Mexican Beef Bake
|Lean ground beef||1 Pound|
|Onion||1 Large, chopped|
|Garlic||1 Clove (5 gm), minced / pressed|
|Catsup||1⁄2 Cup (8 tbs)|
|Chili powder||1 Tablespoon|
|Shredded jack cheese||6 Ounce|
|Sour cream||2 Tablespoon|
Crumble beef into a wide frying pan over medium-high heat; cook, stirring often, until browned.
Add onion and garlic and cook until onion is soft; spoon off and discard any fat, then stir in catsup and chili powder.

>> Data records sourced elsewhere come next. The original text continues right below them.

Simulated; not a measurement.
{"formula": "Co2Ti3W(PO4)6", "space_group": "R3", "property": "band gap and magnetic moments under pressure", "method": {"name": "r²SCAN+U (U = 2.3 eV on Co, 1.4 eV on Ti and 3 eV on W), from cells of slightly less and more volume with the shape and atoms relaxed, at 0 K", "program": "dft", "known_error": "In our tests of r²SCAN on nine mostly stiff crystals without moments, the gap's dE/d ln V was on average 1.0 eV from the measured one and its dE/dP 7 meV per GPa, though a soft crystal's error per GPa can be many times that, and those tests say nothing of a magnet's slopes."}, "notes": ["The slopes leave out spin–orbit coupling, which can change them.", "The remaining notes are on the crystal's structure and ground state.", "The gap in r²SCAN+U may be too narrow, but a U on Mo or W can also open a gap in a crystal that is really a metal.", "The magnetic orders were compared without spin–orbit coupling, which is strong on W, and can change which is lowest.", "r²SCAN+U can choose the wrong magnetic order, or give one to a crystal that really has none."], "caution": "Some of these results are doubtful; see the notes after them.", "values": {"gap_slope_with_pressure_meV_per_GPa": null, "gap_slope_with_log_volume_eV": null, "least_direct_gap_slope_with_log_volume_eV": null, "log_moment_slope_with_log_volume": 0.19, "hydrostatic_bulk_modulus_GPa": 133}, "structure": {"cell": {"a": 8.657, "c": 20.544}, "sites": [["Co", "3a", 0, 0, -0.0015], ["Co", "3a", 0, 0, 0.4948], ["Ti", "3a", 0, 0, 0.1358], ["Ti", "3a", 0, 0, 0.3493], ["Ti", "3a", 0, 0, 0.6419], ["W", "3a", 0, 0, 0.8594], ["P", "9b", 0.0086, 0.2973, 0.2446], ["P", "9b", 0.0391, 0.6711, 0.4135], ["O", "9b", 0.0275, 0.198, 0.3033], ["O", "9b", 0.0094, 0.8338, 0.4164], ["O", "9b", 0.021, 0.1964, 0.9257], ["O", "9b", 0.1308, 0.6752, 0.476], ["O", "9b", 0.1329, 0.4652, 0.849], ["O", "9b", 0.1541, 0.6803, 0.3545], ["O", "9b", 0.1641, 0.6875, 0.7365], ["O", "9b", 0.173, 0.4877, 0.2393]], "relaxed_in": "r²SCAN+U (U = 2.3 eV on Co, 1.4 eV on Ti and 3 eV on W)", "starting_structure": "a calculated one from the Materials Project"}, "ground_state": {"method": "r²SCAN+U", "program": "dft", "energy_above_hull_meV_per_atom": 25, "band_gap_eV": 0.97, "band_gap_with_spin_orbit_eV": 0.97, "magnetic_order": "ferrimagnetic", "kind_of_order_is_decided_in_this_method": false}, "notes_on_the_results": {"notes": ["With 2% less and more volume (steps of 0.02 in ln V), and the shape and atoms relaxed, in the same magnetic order, the pressure changes by +2.74 and −2.58 GPa, which is a bulk modulus of 133 GPa. Each 1% of volume changes a by 0.25% and c by 0.50%.", "The r²SCAN+U gap changes by +7 meV when squeezed and by +8 meV when stretched. Those make no single slope. The squeezed side alone gives a dE/d ln V of −0.35 eV and the stretched side 0.42, and neither counts as a result.", "The least direct gap changes by +8 meV when squeezed and by +8 meV when stretched. Those make no single slope. The squeezed side alone gives a dE/d ln V of −0.38 eV and the stretched side 0.42, and neither counts as a result.", "The integral of the spin density's size, which is 0.27 μB per atom, changes by −0.39% when squeezed and by +0.39% when stretched, so d ln m/d ln V is 0.19. The net moment doesn't change.", "The remaining notes are on the crystal's structure and ground state.", "The lowest calculated mixture of competing phases rests on the fitted energy of Co, with which that metal's compounds are usually off by 0.1 eV for each of its atoms, and seldom by over 0.3. Alloys and other metal-rich compounds of Co are left out in r²SCAN+U, and one of them might lower the mixture.", "The magnetic order is undecided, since the lowest states are too close to rank with confidence."]}, "run_times": {"this_property": ["r²SCAN+U relaxation in a fixed cell, 9 runs (36 atoms, 108 k-points, spin-polarised): from 2.9 min (1 step) to 24 min (8 steps) on 16 vCPUs (AMD EPYC), summing to 2.2 h.", "r²SCAN+U single point with band energies, 3 runs (36 atoms, 108 k-points, spin-polarised): from 2.4 min (bands at 51 k-points) to 4.6 min (bands at 50 k-points) on 16 vCPUs (AMD EPYC), summing to 9.9 min.", "Together these used 38 vCPU-hours."]}}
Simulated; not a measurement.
{"formula": "K4Au6S5", "space_group": "P-62c", "property": "piezoelectric response", "method": {"name": "r²SCAN+rVV10, from the Berry phases and stresses of strained cells, the Born charges and the vibrations at Γ, at 0 K, with the response to a field in r²SCAN", "program": "dft", "known_error": "In our tests of r²SCAN on three crystals like wurtzite, d₃₃ was 2 to 20% from the measured one, and a soft crystal's coefficients, or those whose electrons' and atoms' parts largely cancel, can be much further off."}, "notes": ["The coefficients are the independent ones of one domain, in Voigt's notation, with x along a and y in the plane of a and b. e is for a held strain, and d for a free crystal. Both change sign in the inverted crystal.", "The values leave out spin–orbit coupling.", "The remaining notes are on the crystal's structure and ground state.", "The gap in r²SCAN+rVV10 is typically 20 to 30% too narrow, by our tests.", "With spin–orbit coupling a gap in r²SCAN+rVV10 is usually too narrow, so it needn't be nearer the real one than the gap without."], "caution": "Some of these results are doubtful; see the notes after them.", "values": {"largest_longitudinal_e_C_per_m2": 0.07, "largest_longitudinal_d_pC_per_N": 4.5, "largest_shear_d_pC_per_N": 9.0, "size_of_hydrostatic_d_pC_per_N": 0.0, "largest_longitudinal_g_mV_m_per_N": 71.1, "largest_thickness_coupling_k2_percent": 0.2, "largest_shear_thickness_coupling_k2_percent": 1.0, "largest_clamped_film_e31f_C_per_m2": 0.11, "largest_harvesting_figure_GPa": 0.2, "e_C_per_m2": {"e11": -0.07}, "d_pC_per_N": {"d11": -4.5}, "elastic_constants_GPa": {"C11": 37.2, "C12": 21.4, "C13": 22.0, "C33": 37.6, "C44": 12.2}}, "structure": {"cell": {"a": 9.542, "c": 9.824}, "sites": [["K", "2a", 0, 0, 0], ["K", "6h", 0.0653, 0.4188, 0.25], ["Au", "12i", 0.1636, 0.717, 0.584], ["S", "4f", "1/3", "2/3", 0.0526], ["S", "6h", 0.2538, 0.2261, 0.25]], "relaxed_in": "r²SCAN+rVV10", "starting_structure": "a measured one from the Crystallography Open Database"}, "ground_state": {"method": "r²SCAN+rVV10", "program": "dft", "energy_above_hull_meV_per_atom": 0, "magnetic_order": "none"}, "notes_on_the_results": {"notes": ["The longitudinal e is largest in size along a, at −0.07 C/m². Of that, −0.01 comes from the electrons with the atoms held, and −0.06 from the atoms' shifts, to which the vibration at 344 cm⁻¹ (90% S and 10% Au, by kinetic energy) gives −0.04.", "A plate's most nearly longitudinal thickness vibration has a coupling k² of up to 0.2%, with the plate's normal along a. Along it, the static permittivity with the cell held is 7.1, and the stiffness against stretching is 37 GPa. A shear thickness vibration's k² is up to 1.0%, with the normal along the lattice's [1 −1 0]. Its motion is along (x, y, z) = (0.50, 0.87, 0.00), with an e of 0.07 C/m² in size and a stiffness at zero field of 7.9 GPa. The static permittivity along that normal is 7.1.", "In a film that its substrate holds in the plane, the transverse coefficient e₃₁,f, which is the charge on its faces for a stretch in the plane, is up to 0.11 C/m² in size, with the film's normal along a. With that normal, e₃₁,f is +0.11 C/m² for a stretch along (x, y, z) = (0.00, 1.00, 0.00), against +0.04 for one across that. Of the +0.11, +0.02 comes from the electrons with the atoms held, and +0.09 from the atoms' shifts, to which the vibration at 344 cm⁻¹ (90% S and 10% Au, by kinetic energy) gives +0.06. The harvesting figure e₃₁,f²/ε is up to 0.20 GPa, with the normal along a, where the film's relative permittivity is 7.1.", "In size, the largest longitudinal d is 4.5 pC/N, along a. The largest voltage coefficient g of a plate with electrodes on its faces, which is d over the free crystal's permittivity, both along its normal, is 71.1 mV m/N, along a. The largest shear coefficient of any cut is 9.0 pC/N in size, with the field along the lattice's [1 −1 0], and the shear in a plane that contains the field. The crystal isn't polar, so an equal pressure on all sides gives no polarisation.", "No total e here reaches 0.1 C/m², and two programs' values can differ by 0.02 C/m², so e and the figures that follow from it are rough.", "The remaining notes are on the crystal's structure and ground state.", "Learned potentials relaxed some other structures of this formula and put them higher, and DFT didn't calculate them, so one may still be lower.", "The ground state's band edges weren't searched for again with spin–orbit coupling, so its gap with that may be too wide."]}, "run_times": {"this_property": ["r²SCAN+rVV10 finite-difference Γ-point phonons with their ground state (30 atoms, 3×3×3 k-mesh): 13 s on one H100 GPU.", "r²SCAN DFPT permittivity and Born charges with their ground state (30 atoms, 3×3×3 k-mesh, further k-points of its own for the field's response): 7 s on one H100 GPU.", "r²SCAN+rVV10 single point with Berry-phase polarisation, 3 runs (30 atoms, 4×4×4 k-mesh): 43 s to 1.7 min each on 4 vCPUs (Intel Xeon), summing to 3.6 min.", "r²SCAN+rVV10 single point with Berry-phase polarisation (30 atoms, 4×4×4 k-mesh): 78 s on 16 vCPUs (AMD EPYC).", "r²SCAN+rVV10 single point with Berry-phase polarisation (30 atoms, 4×4×4 k-mesh): 4 s on one H100 GPU.", "Together these used 35 vCPU-minutes and 24 s of an H100."]}}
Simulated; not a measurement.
{"formula": "LiPaNpO6", "space_group": "P-31c", "property": "effective masses", "method": {"name": "r²SCAN without spin–orbit coupling or phonons, as the bare bands' conductivity masses, averaged over each edge's carriers at 300 K", "program": "The DFT code and BoltzTraP2 26.3.1"}, "notes": ["A carrier's mass is the harmonic mean over directions.", "The distance to the next band is the least at one k-point, among the states within 0.1 eV of the edge.", "The moments are held in their order, which a real crystal may have lost at 300 K. Another order, even of nearly the same energy, can halve or double a heavy mass.", "Values are capped at 50 mₑ. A heavier mass is only rough, and the interpolation's noise can make it far too light.", "In reality an actinide's 5f bands are much changed by spin–orbit coupling and by correlation, which are left out, so the figures for any edge that is made of them are only a rough guide.", "Coordinates of k are in the reciprocal axes of the conventional cell.", "The remaining notes are on the crystal's structure and ground state.", "Few compounds of Pa have been made, so a missing competing phase is likelier than usual.", "A partly filled 5f shell has several states in r²SCAN, and a calculation can end in one that is up to 0.1 eV per atom above the lowest, with another gap and another ranking of the magnetic orders.", "The ground state's moments on neptunium are the spins alone, without the orbital moments that spin–orbit coupling brings. The real moments on neptunium, and their order, may be quite different, or they may vanish.", "r²SCAN puts the filled 5f levels of neptunium too high and the empty ones too low, so the real gap may be much wider than r²SCAN's, as it was by 1.5 to 2 eV in our tests of three dioxides.", "With spin–orbit coupling a gap in r²SCAN is usually too narrow, so it needn't be nearer the real one than the gap without.", "r²SCAN can choose the wrong magnetic order, or give one to a crystal that really has none."], "caution": "Some of these results are doubtful; see the notes after them.", "structure": {"cell": {"a": 5.276, "c": 9.813}, "sites": [["Li", "2c", "1/3", "2/3", 0.25], ["Pa", "2b", 0, 0, 0], ["Np", "2d", "2/3", "1/3", 0.25], ["O", "12i", 0.013, 0.3419, 0.6317]], "relaxed_in": "r²SCAN", "starting_structure": "a calculated one from the Alexandria database"}, "values": {"electron_mass_mₑ": 26, "electron_masses_by_direction_mₑ": {"in the ab plane": 42, "along c": 15}, "electron_density_of_states_mass_mₑ": 28, "effective_density_of_conduction_states_at_300_K_per_cm3": 3.8e+21, "conduction_bottom_at": "M", "distance_to_the_next_conduction_band_of_its_spin_eV": 0.0, "hole_mass_mₑ": "over 50", "hole_masses_by_direction_mₑ": {"in the ab plane": "over 50", "along c": "over 50"}, "hole_density_of_states_mass_mₑ": 41, "effective_density_of_valence_states_at_300_K_per_cm3": 6.5e+21, "valence_top_at": "Γ", "distance_to_the_next_valence_band_of_its_spin_eV": 0.21}, "ground_state": {"method": "r²SCAN", "program": "dft", "energy_above_hull_meV_per_atom": 43, "magnetic_order": "antiferromagnetic", "kind_of_order_is_decided_in_this_method": false}, "notes_on_the_results": {"notes": ["The valence band comes within 0.02 eV of its top at M too.", "Holes, whose edge lies at Γ: 1700 mₑ in the ab plane and 20000 along c, with a harmonic mean of 2500. Their band comes within 0.02 eV of that edge at M, where the gap counts as direct. Their density-of-states mass, with all bands and valleys, is 40.8 mₑ. At the edge's own wavevector, the next band of its spin lies 0.21 eV lower. Among the states within 0.1 eV of the edge, that vertical distance is no smaller.", "HSE06 puts the conduction bottom near k = (0.25, 0.25, 0), so the electrons' masses may differ from these.", "The remaining notes are on the crystal's structure and ground state.", "The magnetic order is undecided, since the lowest states are too close to rank with confidence."], "on_the_method": {"known_error": "We have no test on magnets or on bands as narrow as its electrons' and holes', whose masses depend strongly on the functional, and whose real carriers often hop as small polarons."}}, "run_times": {"this_property": ["r²SCAN single point with band energies, 4 runs (18 atoms, 196 k-points, spin-polarised): from 63 s (bands at 40 k-points) to 2.4 min (bands at 320 k-points) on 16 vCPUs, summing to 6.5 min.", "BoltzTraP2, band interpolation and Boltzmann transport (18 atoms, 22 bands, 92 irreducible k-points): 9 s on 4 vCPUs (AMD EPYC).", "Together these used 1.7 vCPU-hours."]}}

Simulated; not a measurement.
{"formula": "Ti2GeSi3", "space_group": "Pmmn", "property": "dilute substitutional solute", "of": {"solute": "B", "on_the_site_of": "Si"}, "method": {"name": "r²SCAN supercell, relaxed in a fixed cell and corrected for its strain", "program": "dft", "known_error": "In pure non-magnetic metals, plain r²SCAN missed 22 measured heats of solution by 0.13 eV on average and up to 0.5, 32 changes of volume by 0.6 Å³ and up to 3.8, with transition metals' the worst, and 18 bindings with a vacancy by 0.07 eV and up to 0.2, and all three heats at saturation were 0.3 to 0.7 eV too high; no compound was checked."}, "notes": ["One atom of B took the place of one of Si in a supercell of 96 atoms that repeats every 10.1 Å, and the atoms were relaxed in the fixed cell. Each of three unlike sites was calculated.", "No site between the atoms was calculated, and B usually prefers one in a metal. Each relaxation kept its starting symmetry, so a lower form with less would have been missed. Zero-point motion and the entropy of vibrations are left out.", "An element's sites are numbered in the order in which the structure lists them."], "structure": {"origin_choice": 2, "cell": {"a": 3.553, "b": 3.582, "c": 13.816}, "sites": [["Ti", "2a", 0.25, 0.25, 0.1443], ["Ti", "2b", 0.25, 0.75, 0.3567], ["Ge", "2a", 0.25, 0.25, 0.8074], ["Si", "2a", 0.25, 0.25, 0.4999], ["Si", "2b", 0.25, 0.75, 0], ["Si", "2b", 0.25, 0.75, 0.6856]], "relaxed_in": "r²SCAN", "starting_structure": "an ordered model of a disordered alloy, made by putting other elements into a structure from the Materials Project or the Crystallography Open Database and relaxing it with the learned potential PET-OMat"}, "values": {"replaces": "Si", "site": ["Si", "2b", 0.25, 0.75, 0.6856], "heat_of_solution_from_its_element_eV": 0.57, "chemical_potential_of_the_replaced_atom_for_that_heat_from_its_element_eV": -0.05, "heat_of_solution_at_saturation_eV": 1.47, "change_of_volume_Å3_per_solute_atom": -7.5}, "ground_state": {"method": "r²SCAN", "program": "dft", "energy_above_hull_meV_per_atom": 38, "magnetic_order": "none"}, "notes_on_the_results": {"notes": ["Its heat of solution on Si3 is 0.57 eV, counted from α-rhombohedral B (space group R-3m). That is for the growth of the host that favours the solute most, with a chemical potential, counted from the element at 0 K, of −0.05 eV for Si, in equilibrium with elemental Ge and solid TiSi from the Materials Project. It would be 1.25 eV on Si1 and 1.27 eV on Si2. At saturation the heat on Si3 is 1.47 eV, with chemical potentials, counted from the elements at 0 K, of −0.90 eV for B and −0.05 eV for Si, in equilibrium with elemental Ge, solid TiSi from the Materials Project and solid TiB₂ from the Materials Project. The higher that is, the less dissolves there. The other elements' sites weren't calculated, and may be cheaper. The host lies 38 meV per atom above its competing phases, which set the chemical potentials. Its own atoms' are on average that much higher, and one element's may be several times that, which would shift the heats.", "Relaxing moves the nearest atoms: 2 Ge by 0.12 Å inwards on average; 6 Ti by 0.05 Å inwards on average. By the cell's stress and the host's bulk modulus, each atom of B would shrink the crystal by 7.5 Å³, or 51% of a mean atom's volume. For the fixed cell's strain, 0.01 eV has been taken off its energy there. No moment was put on the solute."]}, "run_times": {"this_property": ["Choice of a supercell: 3 s on 16 vCPUs (AMD EPYC).", "r²SCAN single point, 9 runs: from 12 s (12 atoms, 864 k-points) to 3.7 min (96 atoms, 108 k-points) on 16 vCPUs (AMD EPYC), summing to 16 min.", "r²SCAN relaxation in a fixed cell, 6 runs (96 atoms, 16 k-points): from 58 s (4 steps) to 94 s (5 steps) on 16 vCPUs (AMD EPYC), summing to 7.5 min.", "Together these used 6.4 vCPU-hours.", "Its runs, timed or not, include those on the perfect crystal, but not any shared ones behind its elements' energies and its competing phases."]}}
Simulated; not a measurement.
{"formula": "AgAuS4", "space_group": "P2/c", "property": "large polarons", "method": {"name": "r²SCAN, by Fröhlich's model and Feynman's solution of it, from the band masses, the Born charges and the vibrations at Γ", "program": "dft", "known_error": "In our tests on six simple semiconductors and halides, the electrons' coupling lay within 20% of the value that follows from measurements in five (listed by Devreese, arXiv:cond-mat/0004497) and was half of it in CuCl (whose measured phonon we took from memory), and holes, edges of d or f bands and compounds of Pb, Bi or Po weren't tested."}, "notes": ["Spin–orbit coupling is left out. Where an edge is made of the levels of Au, other than s levels, it can change that carrier's mass severalfold, and the other values change with the mass.", "Masses are in electron masses, at the polar phonons' energy from each band edge, and α is the Fröhlich coupling. The model leaves out short-range forces, which can trap a carrier whatever its α.", "Here k is in the reciprocal vectors of the cell that is given.", "The remaining notes are on the crystal's structure and ground state.", "r²SCAN puts Cu's and Ag's filled d levels too high, so such a compound's gap is typically 0.6 to 1.1 eV too narrow, and can close."], "caution": "Some of these results are doubtful; see the notes after them.", "values": {"electron_frohlich_coupling": null, "electron_polaron_binding_meV": null, "electron_polaron_mass_m_e": null, "hole_frohlich_coupling": null, "hole_polaron_binding_meV": null, "hole_polaron_mass_m_e": null, "mean_longitudinal_polar_phonon_meV": null}, "structure": {"cell": {"a": 8.051, "b": 4.242, "c": 8.661, "beta": 121.95}, "sites": [["Ag", "2e", 0, 0.0151, 0.25], ["Au", "2b", 0.5, 0.5, 0], ["S", "4g", 0.2184, 0.4264, 0.2014], ["S", "4g", 0.2973, 0.1612, 0.0512]], "relaxed_in": "r²SCAN", "starting_structure": "a calculated one from the Open Quantum Materials Database"}, "ground_state": {"method": "r²SCAN", "program": "dft", "energy_above_hull_meV_per_atom": 14, "magnetic_order": "none"}, "notes_on_the_results": {"notes": ["A polar vibration is so soft that the coupling depends on small errors in the forces. The lowest polar one lies at 59 cm⁻¹, and its kinetic energy is 70% Ag and 24% Au. Adding (2.5 meV)² to the square of each vibration's energy changes the coupling by more than our limit of 8%.", "ε∞ is 11.87 and ε₀ is 14.2, and 1/ε∞ − 1/ε₀, as a mean over directions, is 0.0141. The longitudinal polar modes that screen most lie between 8 and 37 meV. One mean stands for them only roughly. Of all this, only ε∞ counts as a value.", "Electrons, at the zone-boundary point k = (0, 0.5, 0): the conductivity mass is 0.32, and α uses ⟨√m⟩² = 0.33. Summed over the polar modes, α is 0.27, and with a mean phonon of 14 meV the length √(ħ/2mω) is 28.7 Å. The polaron is bound by 3.8 meV, and its mass is 0.33. Another valley at a point near k = (0.25, 0.16, −0.42), 0.11 eV further from the gap, is left out. None of these numbers for the electrons counts as a value, since they rest on that soft vibration.", "Holes, at a point near k = (0.02, 0.5, 0.46): the conductivity mass is 0.59, and α uses ⟨√m⟩² = 0.63, over 2 bands. Summed over the polar modes, α is 0.37, and with a mean phonon of 14 meV the length √(ħ/2mω) is 21.0 Å. The polaron is bound by 5.2 meV, and its mass is 0.63. By direction and band, the masses run from about 0.30 to 1.0 or more, so one mass stands for them only roughly. None of these numbers for the holes counts as a value, since they rest on that soft vibration.", "With so narrow a calculated gap, ε∞ and a light band's mass can be far off, and the polarons' values with them."]}, "run_times": {"this_property": ["r²SCAN DFPT Γ-point phonons, permittivity and Born charges with their ground state (12 atoms, 96 k-points, further k-points of its own for the field's response): 2.8 min on 16 vCPUs (Intel Xeon).", "r²SCAN single point with band energies, 2 runs (12 atoms, 96 k-points): 6 s (bands at 105 k-points) and 22 s (bands at 197 k-points) on 16 vCPUs.", "r²SCAN single point with band energies, 4 runs (12 atoms, 96 k-points): from 18 s (bands at 1 k-point) to 28 s (bands at 30 k-points) on 4 vCPUs (Intel Xeon), summing to 1.7 min.", "Together these used 58 vCPU-minutes."]}}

Season to taste with salt and pepper.
Reduce heat and simmer, uncovered, for 5 minutes.
Meanwhile, in a 7-inch frying pan over medium heat, melt about 1/2 tablespoon of the butter.
In a rimmed plate or pie pan, beat egg just until blended.
Dip 1 tortilla in egg and drain briefly; then cook in butter until lightly browned on both sides.
Repeat with remaining tortillas, adding more butter as needed.
Cut each tortilla into 4 wedges and arrange, pointed ends up, in a 1-cup ramekin.
Spoon meat mixture over tortillas, then evenly sprinkle with cheese.
Broil 3 to 4 inches below heat until cheese is melted.
Peel, pit, and slice avocado; top each serving with avocado slices and a dollop of sour cream.